* **Activity**: Write out the whole listing word for word.

* **Given material**:
····················

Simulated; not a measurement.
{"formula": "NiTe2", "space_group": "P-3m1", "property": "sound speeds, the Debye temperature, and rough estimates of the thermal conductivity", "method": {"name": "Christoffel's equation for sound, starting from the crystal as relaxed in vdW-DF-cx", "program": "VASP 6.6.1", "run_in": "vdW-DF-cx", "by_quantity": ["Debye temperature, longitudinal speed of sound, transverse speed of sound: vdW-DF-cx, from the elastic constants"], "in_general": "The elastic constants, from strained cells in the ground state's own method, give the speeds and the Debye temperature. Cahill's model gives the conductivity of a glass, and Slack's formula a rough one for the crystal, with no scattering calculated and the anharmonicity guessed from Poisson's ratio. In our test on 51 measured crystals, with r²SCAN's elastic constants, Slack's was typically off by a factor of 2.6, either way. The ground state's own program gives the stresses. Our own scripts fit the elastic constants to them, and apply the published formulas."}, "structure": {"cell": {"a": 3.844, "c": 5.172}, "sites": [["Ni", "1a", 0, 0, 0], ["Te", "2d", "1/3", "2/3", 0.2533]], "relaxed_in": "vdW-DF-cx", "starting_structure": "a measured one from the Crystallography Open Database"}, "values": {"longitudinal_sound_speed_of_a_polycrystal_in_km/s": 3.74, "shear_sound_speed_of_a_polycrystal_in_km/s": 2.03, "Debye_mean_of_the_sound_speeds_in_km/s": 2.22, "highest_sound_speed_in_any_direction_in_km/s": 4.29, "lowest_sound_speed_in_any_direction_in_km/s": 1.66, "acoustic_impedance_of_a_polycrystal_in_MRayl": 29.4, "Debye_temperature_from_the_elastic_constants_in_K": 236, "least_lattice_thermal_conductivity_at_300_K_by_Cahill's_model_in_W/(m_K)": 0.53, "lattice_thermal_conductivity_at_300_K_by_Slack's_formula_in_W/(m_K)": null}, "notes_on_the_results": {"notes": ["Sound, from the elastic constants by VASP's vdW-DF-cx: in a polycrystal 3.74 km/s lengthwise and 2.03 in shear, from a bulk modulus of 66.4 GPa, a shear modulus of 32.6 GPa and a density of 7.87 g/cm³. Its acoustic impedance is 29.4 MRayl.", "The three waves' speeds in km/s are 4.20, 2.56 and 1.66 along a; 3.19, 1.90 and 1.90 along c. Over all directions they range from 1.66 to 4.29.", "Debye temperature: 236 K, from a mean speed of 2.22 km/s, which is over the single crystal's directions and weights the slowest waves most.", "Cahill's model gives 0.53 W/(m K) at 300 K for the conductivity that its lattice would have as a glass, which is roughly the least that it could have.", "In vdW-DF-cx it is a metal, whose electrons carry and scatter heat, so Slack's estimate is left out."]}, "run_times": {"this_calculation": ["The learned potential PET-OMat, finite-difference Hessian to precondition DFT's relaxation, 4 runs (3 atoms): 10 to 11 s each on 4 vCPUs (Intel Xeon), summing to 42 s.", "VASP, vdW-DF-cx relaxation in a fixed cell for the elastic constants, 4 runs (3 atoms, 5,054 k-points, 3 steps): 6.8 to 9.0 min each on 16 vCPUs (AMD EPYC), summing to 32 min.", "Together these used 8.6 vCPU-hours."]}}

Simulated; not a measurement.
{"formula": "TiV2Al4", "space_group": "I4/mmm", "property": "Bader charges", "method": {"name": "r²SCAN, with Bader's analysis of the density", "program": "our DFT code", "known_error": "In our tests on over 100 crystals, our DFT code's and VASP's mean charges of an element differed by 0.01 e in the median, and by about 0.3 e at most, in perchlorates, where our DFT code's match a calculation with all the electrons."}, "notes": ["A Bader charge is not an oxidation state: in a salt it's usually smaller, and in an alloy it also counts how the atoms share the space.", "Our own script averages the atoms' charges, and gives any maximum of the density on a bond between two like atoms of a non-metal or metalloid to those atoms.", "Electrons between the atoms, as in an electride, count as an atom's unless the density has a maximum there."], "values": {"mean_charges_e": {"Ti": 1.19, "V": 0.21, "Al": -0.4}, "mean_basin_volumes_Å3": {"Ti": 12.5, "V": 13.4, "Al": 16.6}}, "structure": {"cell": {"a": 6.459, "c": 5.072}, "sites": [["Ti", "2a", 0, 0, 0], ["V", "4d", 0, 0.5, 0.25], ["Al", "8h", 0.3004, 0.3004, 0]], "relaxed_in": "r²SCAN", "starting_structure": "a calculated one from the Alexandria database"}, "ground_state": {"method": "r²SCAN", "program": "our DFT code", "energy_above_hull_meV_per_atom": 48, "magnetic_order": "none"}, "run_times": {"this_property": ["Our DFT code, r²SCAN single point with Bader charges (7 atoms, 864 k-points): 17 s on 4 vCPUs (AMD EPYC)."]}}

····················

* **Task response**:
Simulated; not a measurement.
{"formula": "NiTe2", "space_group": "P-3m1", "property": "sound speeds, the Debye temperature, and rough estimates of the thermal conductivity", "method": {"name": "Christoffel's equation for sound, starting from the crystal as relaxed in vdW-DF-cx", "program": "VASP 6.6.1", "run_in": "vdW-DF-cx", "by_quantity": ["Debye temperature, longitudinal speed of sound, transverse speed of sound: vdW-DF-cx, from the elastic constants"], "in_general": "The elastic constants, from strained cells in the ground state's own method, give the speeds and the Debye temperature. Cahill's model gives the conductivity of a glass, and Slack's formula a rough one for the crystal, with no scattering calculated and the anharmonicity guessed from Poisson's ratio. In our test on 51 measured crystals, with r²SCAN's elastic constants, Slack's was typically off by a factor of 2.6, either way. The ground state's own program gives the stresses. Our own scripts fit the elastic constants to them, and apply the published formulas."}, "structure": {"cell": {"a": 3.844, "c": 5.172}, "sites": [["Ni", "1a", 0, 0, 0], ["Te", "2d", "1/3", "2/3", 0.2533]], "relaxed_in": "vdW-DF-cx", "starting_structure": "a measured one from the Crystallography Open Database"}, "values": {"longitudinal_sound_speed_of_a_polycrystal_in_km/s": 3.74, "shear_sound_speed_of_a_polycrystal_in_km/s": 2.03, "Debye_mean_of_the_sound_speeds_in_km/s": 2.22, "highest_sound_speed_in_any_direction_in_km/s": 4.29, "lowest_sound_speed_in_any_direction_in_km/s": 1.66, "acoustic_impedance_of_a_polycrystal_in_MRayl": 29.4, "Debye_temperature_from_the_elastic_constants_in_K": 236, "least_lattice_thermal_conductivity_at_300_K_by_Cahill's_model_in_W/(m_K)": 0.53, "lattice_thermal_conductivity_at_300_K_by_Slack's_formula_in_W/(m_K)": null}, "notes_on_the_results": {"notes": ["Sound, from the elastic constants by VASP's vdW-DF-cx: in a polycrystal 3.74 km/s lengthwise and 2.03 in shear, from a bulk modulus of 66.4 GPa, a shear modulus of 32.6 GPa and a density of 7.87 g/cm³. Its acoustic impedance is 29.4 MRayl.", "The three waves' speeds in km/s are 4.20, 2.56 and 1.66 along a; 3.19, 1.90 and 1.90 along c. Over all directions they range from 1.66 to 4.29.", "Debye temperature: 236 K, from a mean speed of 2.22 km/s, which is over the single crystal's directions and weights the slowest waves most.", "Cahill's model gives 0.53 W/(m K) at 300 K for the conductivity that its lattice would have as a glass, which is roughly the least that it could have.", "In vdW-DF-cx it is a metal, whose electrons carry and scatter heat, so Slack's estimate is left out."]}, "run_times": {"this_calculation": ["The learned potential PET-OMat, finite-difference Hessian to precondition DFT's relaxation, 4 runs (3 atoms): 10 to 11 s each on 4 vCPUs (Intel Xeon), summing to 42 s.", "VASP, vdW-DF-cx relaxation in a fixed cell for the elastic constants, 4 runs (3 atoms, 5,054 k-points, 3 steps): 6.8 to 9.0 min each on 16 vCPUs (AMD EPYC), summing to 32 min.", "Together these used 8.6 vCPU-hours."]}}

Simulated; not a measurement.
{"formula": "TiV2Al4", "space_group": "I4/mmm", "property": "Bader charges", "method": {"name": "r²SCAN, with Bader's analysis of the density", "program": "our DFT code", "known_error": "In our tests on over 100 crystals, our DFT code's and VASP's mean charges of an element differed by 0.01 e in the median, and by about 0.3 e at most, in perchlorates, where our DFT code's match a calculation with all the electrons."}, "notes": ["A Bader charge is not an oxidation state: in a salt it's usually smaller, and in an alloy it also counts how the atoms share the space.", "Our own script averages the atoms' charges, and gives any maximum of the density on a bond between two like atoms of a non-metal or metalloid to those atoms.", "Electrons between the atoms, as in an electride, count as an atom's unless the density has a maximum there."], "values": {"mean_charges_e": {"Ti": 1.19, "V": 0.21, "Al": -0.4}, "mean_basin_volumes_Å3": {"Ti": 12.5, "V": 13.4, "Al": 16.6}}, "structure": {"cell": {"a": 6.459, "c": 5.072}, "sites": [["Ti", "2a", 0, 0, 0], ["V", "4d", 0, 0.5, 0.25], ["Al", "8h", 0.3004, 0.3004, 0]], "relaxed_in": "r²SCAN", "starting_structure": "a calculated one from the Alexandria database"}, "ground_state": {"method": "r²SCAN", "program": "our DFT code", "energy_above_hull_meV_per_atom": 48, "magnetic_order": "none"}, "run_times": {"this_property": ["Our DFT code, r²SCAN single point with Bader charges (7 atoms, 864 k-points): 17 s on 4 vCPUs (AMD EPYC)."]}}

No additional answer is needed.